U.S. evangelicals say they are divided over a new "Green Bible" which embraces environmentalism and a need to protect the earth.

The Green Bible, which has been endorsed by secular groups such as the Humane Society and the Sierra Club, shows people that "God is calling us to care for the world around us," said Rusty Pritchard, editor of Creation Care Magazine, a publication for evangelicals.

Other evangelicals are concerned the Green Bible will mislead Christians because it does not interpret Scripture literally, said James Taylor, a founding elder at Living Water Christian Fellowship in Palmetto, Fla.

"These groups don't have a religious focus; they have a desire to spread their environmental message," Taylor said of the essayists who contributed to the Green Bible, which contains a foreword from Anglican Archbishop Desmond Tutu.

I just love it when I hear evangelicals use phrases like "interpret Scripture literally". They obviously have no clue where "the Scripture" came from.

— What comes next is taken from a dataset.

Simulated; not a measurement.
{"formula": "C16H19OP", "space_group": "Pc", "property": "electric field gradients and quadrupole couplings", "method": {"name": "r²SCAN+rVV10", "program": "dft", "known_error": "In our tests on 74 crystals, 83 quadrupole couplings of various elements lay typically 10% from the measured ones, and within 25% four times in five, though small ones can be far off."}, "notes": ["The gradients are for atoms at rest. Vzz is the tensor's principal value of largest size. A coupling is the size of eQVzz/h, for the isotope's tabulated quadrupole moment Q (Stone, IAEA, INDC(NDS)-0833, 2021). A site's number counts its element's sites in the structure's order.", "Our tests had no ²H. Where water or a CH₃, NH₃ or NH₄ group turns, a measured coupling is an average, and can be far smaller.", "The remaining notes are on the crystal's structure and ground state.", "In a crystal of molecules, the gap in r²SCAN+rVV10 was typically 35 to 45% narrower than by G₀W₀ in our tests."], "caution": "Some of these results are doubtful; see the notes after them.", "values": {"sites": {"C1": {"Vzz_1e21_V_per_m2": 3.14, "asymmetry": 0.07}, "C2": {"Vzz_1e21_V_per_m2": 0.37, "asymmetry": 0.49}, "C3": {"Vzz_1e21_V_per_m2": -0.67, "asymmetry": 0.94}, "C4": {"Vzz_1e21_V_per_m2": 3.03, "asymmetry": 0.13}, "C5": {"Vzz_1e21_V_per_m2": 3.18, "asymmetry": 0.07}, "C6": {"Vzz_1e21_V_per_m2": 3.09, "asymmetry": 0.09}, "C7": {"Vzz_1e21_V_per_m2": 2.41, "asymmetry": 0.29}, "C8": {"Vzz_1e21_V_per_m2": 3.13, "asymmetry": 0.09}, "C9": {"Vzz_1e21_V_per_m2": 3.21, "asymmetry": 0.08}, "C10": {"Vzz_1e21_V_per_m2": 3.49, "asymmetry": 0.02}, "C11": {"Vzz_1e21_V_per_m2": 2.42, "asymmetry": 0.28}, "C12": {"Vzz_1e21_V_per_m2": 3.01, "asymmetry": 0.13}, "C13": {"Vzz_1e21_V_per_m2": 3.12, "asymmetry": 0.09}, "C14": {"Vzz_1e21_V_per_m2": -0.45, "asymmetry": 0.64}, "C15": {"Vzz_1e21_V_per_m2": 1.06, "asymmetry": 0.55}, "C16": {"Vzz_1e21_V_per_m2": 3.34, "asymmetry": 0.08}, "H1": {"Vzz_1e21_V_per_m2": 2.72, "asymmetry": 0.02, "isotope": "2H", "quadrupole_coupling_size_MHz": 0.188, "highest_NQR_line_MHz": 0.142}, "H2": {"Vzz_1e21_V_per_m2": 2.78, "asymmetry": 0.03, "isotope": "2H", "quadrupole_coupling_size_MHz": 0.192, "highest_NQR_line_MHz": 0.146}, "H3": {"Vzz_1e21_V_per_m2": 2.88, "asymmetry": 0.06, "isotope": "2H", "quadrupole_coupling_size_MHz": 0.199, "highest_NQR_line_MHz": 0.152}, "H4": {"Vzz_1e21_V_per_m2": 2.85, "asymmetry": 0.01, "isotope": "2H", "quadrupole_coupling_size_MHz": 0.197, "highest_NQR_line_MHz": 0.148}, "H5": {"Vzz_1e21_V_per_m2": 2.77, "asymmetry": 0.02, "isotope": "2H", "quadrupole_coupling_size_MHz": 0.192, "highest_NQR_line_MHz": 0.145}, "H6": {"Vzz_1e21_V_per_m2": 2.86, "asymmetry": 0.05, "isotope": "2H", "quadrupole_coupling_size_MHz": 0.198, "highest_NQR_line_MHz": 0.151}, "H7": {"Vzz_1e21_V_per_m2": 2.77, "asymmetry": 0.08, "isotope": "2H", "quadrupole_coupling_size_MHz": 0.191, "highest_NQR_line_MHz": 0.147}, "H8": {"Vzz_1e21_V_per_m2": 2.85, "asymmetry": 0.05, "isotope": "2H", "quadrupole_coupling_size_MHz": 0.197, "highest_NQR_line_MHz": 0.15}, "H9": {"Vzz_1e21_V_per_m2": 2.84, "asymmetry": 0.05, "isotope": "2H", "quadrupole_coupling_size_MHz": 0.196, "highest_NQR_line_MHz": 0.15}, "H10": {"Vzz_1e21_V_per_m2": 2.76, "asymmetry": 0.06, "isotope": "2H", "quadrupole_coupling_size_MHz": 0.191, "highest_NQR_line_MHz": 0.146}, "H11": {"Vzz_1e21_V_per_m2": 2.87, "asymmetry": 0.06, "isotope": "2H", "quadrupole_coupling_size_MHz": 0.199, "highest_NQR_line_MHz": 0.152}, "H12": {"Vzz_1e21_V_per_m2": 2.73, "asymmetry": 0.08, "isotope": "2H", "quadrupole_coupling_size_MHz": 0.189, "highest_NQR_line_MHz": 0.145}, "H13": {"Vzz_1e21_V_per_m2": 2.63, "asymmetry": 0.02, "isotope": "2H", "quadrupole_coupling_size_MHz": 0.182, "highest_NQR_line_MHz": 0.137}, "H14": {"Vzz_1e21_V_per_m2": 2.71, "asymmetry": 0.03, "isotope": "2H", "quadrupole_coupling_size_MHz": 0.187, "highest_NQR_line_MHz": 0.142}, "H15": {"Vzz_1e21_V_per_m2": 2.85, "asymmetry": 0.05, "isotope": "2H", "quadrupole_coupling_size_MHz": 0.197, "highest_NQR_line_MHz": 0.15}, "H16": {"Vzz_1e21_V_per_m2": 2.78, "asymmetry": 0.04, "isotope": "2H", "quadrupole_coupling_size_MHz": 0.192, "highest_NQR_line_MHz": 0.146}, "H17": {"Vzz_1e21_V_per_m2": 2.76, "asymmetry": 0.03, "isotope": "2H", "quadrupole_coupling_size_MHz": 0.19, "highest_NQR_line_MHz": 0.144}, "H18": {"Vzz_1e21_V_per_m2": 2.85, "asymmetry": 0.05, "isotope": "2H", "quadrupole_coupling_size_MHz": 0.197, "highest_NQR_line_MHz": 0.15}, "H19": {"Vzz_1e21_V_per_m2": 2.74, "asymmetry": 0.03, "isotope": "2H", "quadrupole_coupling_size_MHz": 0.189, "highest_NQR_line_MHz": 0.143}, "P": {"Vzz_1e21_V_per_m2": -1.64, "asymmetry": 0.3}, "O": {"Vzz_1e21_V_per_m2": 8.53, "asymmetry": 0.04, "Vzz_axis": "towards a neighbouring P", "isotope": "17O", "quadrupole_coupling_size_MHz": 5.28, "highest_NQR_line_MHz": 1.58}}}, "structure": {"cell": {"a": 7.93, "b": 5.897, "c": 15.984, "beta": 116.26}, "sites": [["C", "2a", 0, 0.004, 0], ["C", "2a", 0.0226, 0.4172, 0.7331], ["C", "2a", 0.0463, 0.3267, 0.233], ["C", "2a", 0.0991, 0.3875, 0.9946], ["C", "2a", 0.1742, 0.0425, 0.5737], ["C", "2a", 0.2716, 0.3436, 0.0701], ["C", "2a", 0.3116, 0.126, 0.1086], ["C", "2a", 0.459, 0.0219, 0.4338], ["C", "2a", 0.4717, 0.03, 0.8521], ["C", "2a", 0.5123, 0.2356, 0.474], ["C", "2a", 0.533, 0.1331, 0.3084], ["C", "2a", 0.5727, 0.3989, 0.4304], ["C", "2a", 0.5807, 0.3499, 0.347], ["C", "2a", 0.7051, 0.2283, 0.1847], ["C", "2a", 0.9085, 0.1944, 0.2574], ["C", "2a", 0.9638, 0.2178, 0.959], ["H", "2a", 0.0304, 0.2707, 0.1646], ["H", "2a", 0.0399, 0.3583, 0.8013], ["H", "2a", 0.0713, 0.4456, 0.4629], ["H", "2a", 0.128, 0.3308, 0.7181], ["H", "2a", 0.1891, 0.2816, 0.2831], ["H", "2a", 0.2055, 0.2104, 0.6042], ["H", "2a", 0.3745, 0.4785, 0.0984], ["H", "2a", 0.4072, 0.1043, 0.9661], ["H", "2a", 0.4336, 0.1973, 0.8214], ["H", "2a", 0.5087, 0.2725, 0.5397], ["H", "2a", 0.6149, 0.4349, 0.9618], ["H", "2a", 0.6229, 0.4802, 0.312], ["H", "2a", 0.6618, 0.4053, 0.183], ["H", "2a", 0.6913, 0.187, 0.115], ["H", "2a", 0.831, 0.2504, 0.8988], ["H", "2a", 0.8843, 0.3605, 0.6814], ["H", "2a", 0.9235, 0.2476, 0.326], ["H", "2a", 0.8929, 0.1267, 0.4738], ["H", "2a", 0.9434, 0.014, 0.2631], ["P", "2a", 0.5381, 0.0484, 0.201], ["O", "2a", 0.5718, 0.2014, 0.7007]], "relaxed_in": "r²SCAN+rVV10", "starting_structure": "a measured one from the Crystallography Open Database"}, "ground_state": {"method": "r²SCAN+rVV10", "program": "dft", "energy_above_hull_meV_per_atom": 111, "magnetic_order": "none"}, "notes_on_the_results": {"notes": ["Among the atoms of O, Vzz lies along 2 different directions.", "By Löwdin's projections, O's p orbital along the axis of Vzz holds 1.55 electrons, and the two across it 1.77 each on average. These counts move charge from anions to cations, so they compare only between sites with like neighbours, and to about 0.03 electron. In our tests such counts followed large changes of a gradient, but not always those of about 10%.", "Where the asymmetry is near 1, Vzz's sign and axis say little.", "The remaining notes are on the crystal's structure and ground state.", "Its volume ends 5% smaller than in the measured structure from which it began. The calculation leaves out thermal and zero-point expansion."]}, "run_times": {"this_property": ["r²SCAN+rVV10 single point with electric field gradients (74 atoms, 60 k-points): 30 s on 16 vCPUs (AMD EPYC).", "r²SCAN+rVV10 single point (74 atoms, 60 k-points): 49 s on 16 vCPUs (AMD EPYC).", "Together these used 21 vCPU-minutes."]}}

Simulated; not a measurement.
{"formula": "Tl3U3ZrS8", "space_group": "R-3m", "property": "plasma frequency and Fermi velocity", "method": {"name": "r²SCAN+rVV10", "program": "The DFT code and BoltzTraP2 26.3.1", "known_error": "In our tests on 28 metals, its plasma frequencies missed the measured ones by 13% in the median and were mostly too high, most of all in the magnets Fe and FeSn, at 1.7 and 2.6 times the measured."}, "notes": ["BoltzTraP2 interpolated the bands from 1156 irreducible k-points. The sums over the Fermi surface are at 300 K, without spin–orbit coupling. The plasma frequency is Drude's, unscreened. All electrons are taken to have one mean free path λ, which isn't calculated. Correlations that make electrons heavier are left out.", "In reality an actinide's 5f bands are much changed by spin–orbit coupling and by correlation, which are left out, so these figures are only a rough guide wherever those bands reach the Fermi level.", "These are the figures of the magnetic order that is given, and can change much with that order.", "The remaining notes are on the crystal's structure and ground state.", "A partly filled 5f shell has several states in r²SCAN, and a calculation can end in one that is up to 0.1 eV per atom above the lowest, with another gap and another ranking of the magnetic orders.", "The ground state's moments on uranium are the spins alone, without the orbital moments that spin–orbit coupling brings. The real moments on uranium, and their order, may be quite different, or they may vanish.", "r²SCAN puts the filled 5f levels of uranium too high and the empty ones too low, which can close a gap, and then makes its magnetic order unreliable.", "r²SCAN+rVV10 can give a metal moments that are too large, or that the real one lacks, and can choose the wrong order."], "caution": "Some of these results are doubtful; see the notes after them.", "values": {"plasma_frequency_eV": 0.89, "rms_fermi_velocity_1e5_m_per_s": 2.27, "resistivity_times_mean_free_path_1e-16_ohm_m2": 164, "lowest_plasma_frequency_eV": 0.16, "highest_plasma_frequency_eV": 1.08, "resistivity_times_mean_free_path_along_best_axis_1e-16_ohm_m2": 113, "resistivity_times_mean_free_path_along_worst_axis_1e-16_ohm_m2": null, "spin_polarisation_of_current_percent": 99}, "structure": {"cell": {"a": 7.893, "c": 22.777}, "sites": [["Tl", "9d", 0.5, 0, 0.5], ["U", "9e", 0.5, 0, 0], ["Zr", "3a", 0, 0, 0], ["S", "6c", 0, 0, 0.2638], ["S", "18h", 0.1571, 0.8429, 0.0656]], "relaxed_in": "r²SCAN+rVV10", "starting_structure": "a calculated one from the Alexandria database"}, "ground_state": {"method": "r²SCAN+rVV10", "program": "dft", "energy_above_hull_meV_per_atom": 63, "magnetic_order": "ferromagnetic", "kind_of_order_is_decided_in_this_method": false}, "notes_on_the_results": {"notes": ["The plasma frequency is 1.08 eV in the ab plane and 0.16 along c, with a root mean square of 0.89.", "The resistivity times λ is 113 × 10⁻¹⁶ Ω m² in the ab plane and 2000 along c, with a harmonic mean of 164. A product of over 999 isn't given as a value, since it is only rough, and the k-mesh's noise can make it far too low.", "The mean plasma frequency is 0.89 eV for the majority spin and 0.06 eV for the minority spin, which add in squares. In these sums the two spins have 0.16 and 0.00 states per eV and atom. With one relaxation time, the current's spin polarisation is 99%, in favour of the majority spin.", "A plasma frequency under 0.2 eV may be mostly the k-mesh's noise.", "In this method it has few carriers, whose number rests on a slight overlap of the bands, so these figures are only rough.", "The remaining notes are on the crystal's structure and ground state.", "The magnetic order is undecided, since the lowest states are too close to rank with confidence.", "The ground state's bands, in r²SCAN+rVV10, touch or overlap only slightly, and that functional can close a real gap.", "Spin–orbit coupling takes the ground state's density of states at the Fermi level from 0.18 to 0.50 per eV per atom."]}, "run_times": {"this_property": ["r²SCAN+rVV10 single point with band energies, 10 runs (15 atoms, 400 k-points, spin-polarised): from 3.0 min (bands at 28 k-points) to 12 min (bands at 578 k-points) on 16 vCPUs (Intel Xeon), summing to 61 min.", "BoltzTraP2, band interpolation and Boltzmann transport, 5 runs (15 atoms): from 2 s (12 bands, 165 irreducible k-points) to 11 s (12 bands, 1,156 irreducible k-points) on 4 vCPUs, summing to 23 s.", "Together these used 16 vCPU-hours."]}}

I think most of them believe that "the Scripture" was brought from heaven by an angel in A.D. 1611 when it was first published. Most of them refuse to recognize that it is an elegant but often inaccurate translation of a hodge-podge of Hebrew and Greek documents that were written by any number of people between 900 B.C. and A.D. 120. The Old Testament or Hebrew Scriptures first appeared around 900 B.C. but wasn't formally declared holy until a group of rabbis got together in Jamnia in 100 A.D. and decided it was the "good book". Likewise, the Christian Bible or the New Testament wasn't cobbled together until the fourth century when a bunch of Catholic priests got together in Carthage and decided what to keep and what to throw out of "the Scripture". It should be noted that some really great, but not PC, stuff was left out such as the Shepherd of Hermas and the Gospel of Saint Thomas. The bottom line is that "the Scripture" the fundamentalists are all worried about being interpreted literally is something that gets its authority from the Jews who rejected Jesus and the Catholic Church whom they abominate as the Scarlet Woman of Revelation.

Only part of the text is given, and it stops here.